TASK INSTRUCTIONS: Your task is to filter the data below down to the lines holding "coverage".
------ INPUT DATA
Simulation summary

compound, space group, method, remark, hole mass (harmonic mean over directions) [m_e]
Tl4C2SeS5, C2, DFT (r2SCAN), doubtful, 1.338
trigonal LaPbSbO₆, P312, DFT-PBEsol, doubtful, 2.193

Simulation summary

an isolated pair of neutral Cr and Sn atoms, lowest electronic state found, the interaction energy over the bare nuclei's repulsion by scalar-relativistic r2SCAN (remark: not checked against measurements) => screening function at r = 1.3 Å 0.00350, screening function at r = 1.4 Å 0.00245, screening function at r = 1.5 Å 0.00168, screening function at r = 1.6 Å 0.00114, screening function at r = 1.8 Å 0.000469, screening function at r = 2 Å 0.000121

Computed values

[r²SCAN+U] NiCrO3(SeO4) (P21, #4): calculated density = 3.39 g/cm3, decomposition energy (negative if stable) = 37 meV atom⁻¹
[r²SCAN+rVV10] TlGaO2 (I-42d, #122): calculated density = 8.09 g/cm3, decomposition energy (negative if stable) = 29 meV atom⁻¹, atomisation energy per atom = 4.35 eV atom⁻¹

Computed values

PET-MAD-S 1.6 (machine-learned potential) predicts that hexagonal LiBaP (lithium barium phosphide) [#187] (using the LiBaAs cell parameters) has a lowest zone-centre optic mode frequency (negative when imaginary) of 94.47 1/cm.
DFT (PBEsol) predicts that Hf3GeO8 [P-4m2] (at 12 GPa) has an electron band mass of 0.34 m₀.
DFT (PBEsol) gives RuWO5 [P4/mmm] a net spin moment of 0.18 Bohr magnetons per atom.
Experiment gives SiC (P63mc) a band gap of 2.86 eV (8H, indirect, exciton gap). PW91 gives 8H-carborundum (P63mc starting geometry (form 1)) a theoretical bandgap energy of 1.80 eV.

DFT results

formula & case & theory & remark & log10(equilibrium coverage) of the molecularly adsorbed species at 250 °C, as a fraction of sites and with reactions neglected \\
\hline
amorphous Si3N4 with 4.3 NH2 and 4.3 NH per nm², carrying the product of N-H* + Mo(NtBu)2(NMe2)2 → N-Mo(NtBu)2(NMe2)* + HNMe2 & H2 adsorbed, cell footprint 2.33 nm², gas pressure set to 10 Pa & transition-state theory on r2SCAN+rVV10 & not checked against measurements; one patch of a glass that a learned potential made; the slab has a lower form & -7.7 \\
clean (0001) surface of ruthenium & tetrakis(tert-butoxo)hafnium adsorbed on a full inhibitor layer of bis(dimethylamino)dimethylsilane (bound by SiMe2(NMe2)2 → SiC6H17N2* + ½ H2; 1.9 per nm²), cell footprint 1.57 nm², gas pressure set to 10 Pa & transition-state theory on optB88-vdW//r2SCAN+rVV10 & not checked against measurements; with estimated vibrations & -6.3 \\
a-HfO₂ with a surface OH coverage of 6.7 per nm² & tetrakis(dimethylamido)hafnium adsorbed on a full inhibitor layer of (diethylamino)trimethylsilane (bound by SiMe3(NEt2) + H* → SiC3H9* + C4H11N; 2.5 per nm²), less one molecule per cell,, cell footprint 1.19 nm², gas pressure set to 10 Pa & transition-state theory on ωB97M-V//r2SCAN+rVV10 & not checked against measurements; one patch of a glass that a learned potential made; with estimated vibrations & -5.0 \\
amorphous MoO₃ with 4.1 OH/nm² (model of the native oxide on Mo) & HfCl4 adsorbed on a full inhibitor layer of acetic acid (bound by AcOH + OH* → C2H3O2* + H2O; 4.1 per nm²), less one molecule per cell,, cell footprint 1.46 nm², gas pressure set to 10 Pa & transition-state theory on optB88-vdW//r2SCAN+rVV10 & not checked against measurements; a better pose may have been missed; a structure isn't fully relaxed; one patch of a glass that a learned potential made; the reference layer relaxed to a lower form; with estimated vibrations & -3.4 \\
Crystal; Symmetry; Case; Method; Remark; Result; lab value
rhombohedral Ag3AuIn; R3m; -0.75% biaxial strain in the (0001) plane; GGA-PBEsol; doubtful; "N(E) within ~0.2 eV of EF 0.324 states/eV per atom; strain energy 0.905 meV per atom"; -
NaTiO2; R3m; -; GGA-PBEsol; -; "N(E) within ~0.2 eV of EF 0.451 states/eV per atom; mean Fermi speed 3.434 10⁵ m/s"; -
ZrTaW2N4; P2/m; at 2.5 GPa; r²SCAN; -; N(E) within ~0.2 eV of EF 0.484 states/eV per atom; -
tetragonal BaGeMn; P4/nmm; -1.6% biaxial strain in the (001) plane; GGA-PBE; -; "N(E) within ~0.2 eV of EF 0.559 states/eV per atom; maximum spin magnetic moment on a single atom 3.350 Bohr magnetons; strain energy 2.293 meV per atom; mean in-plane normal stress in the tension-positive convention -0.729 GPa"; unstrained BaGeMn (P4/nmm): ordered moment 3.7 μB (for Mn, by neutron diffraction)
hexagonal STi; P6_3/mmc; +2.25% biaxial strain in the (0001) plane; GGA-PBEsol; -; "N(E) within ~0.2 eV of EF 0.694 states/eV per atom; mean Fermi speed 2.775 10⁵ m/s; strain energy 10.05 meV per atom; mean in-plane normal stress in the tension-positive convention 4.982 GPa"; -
------------
ANSWER TO THE PROBLEM:
formula & case & theory & remark & log10(equilibrium coverage) of the molecularly adsorbed species at 250 °C, as a fraction of sites and with reactions neglected \\
a-HfO₂ with a surface OH coverage of 6.7 per nm² & tetrakis(dimethylamido)hafnium adsorbed on a full inhibitor layer of (diethylamino)trimethylsilane (bound by SiMe3(NEt2) + H* → SiC3H9* + C4H11N; 2.5 per nm²), less one molecule per cell,, cell footprint 1.19 nm², gas pressure set to 10 Pa & transition-state theory on ωB97M-V//r2SCAN+rVV10 & not checked against measurements; one patch of a glass that a learned potential made; with estimated vibrations & -5.0 \\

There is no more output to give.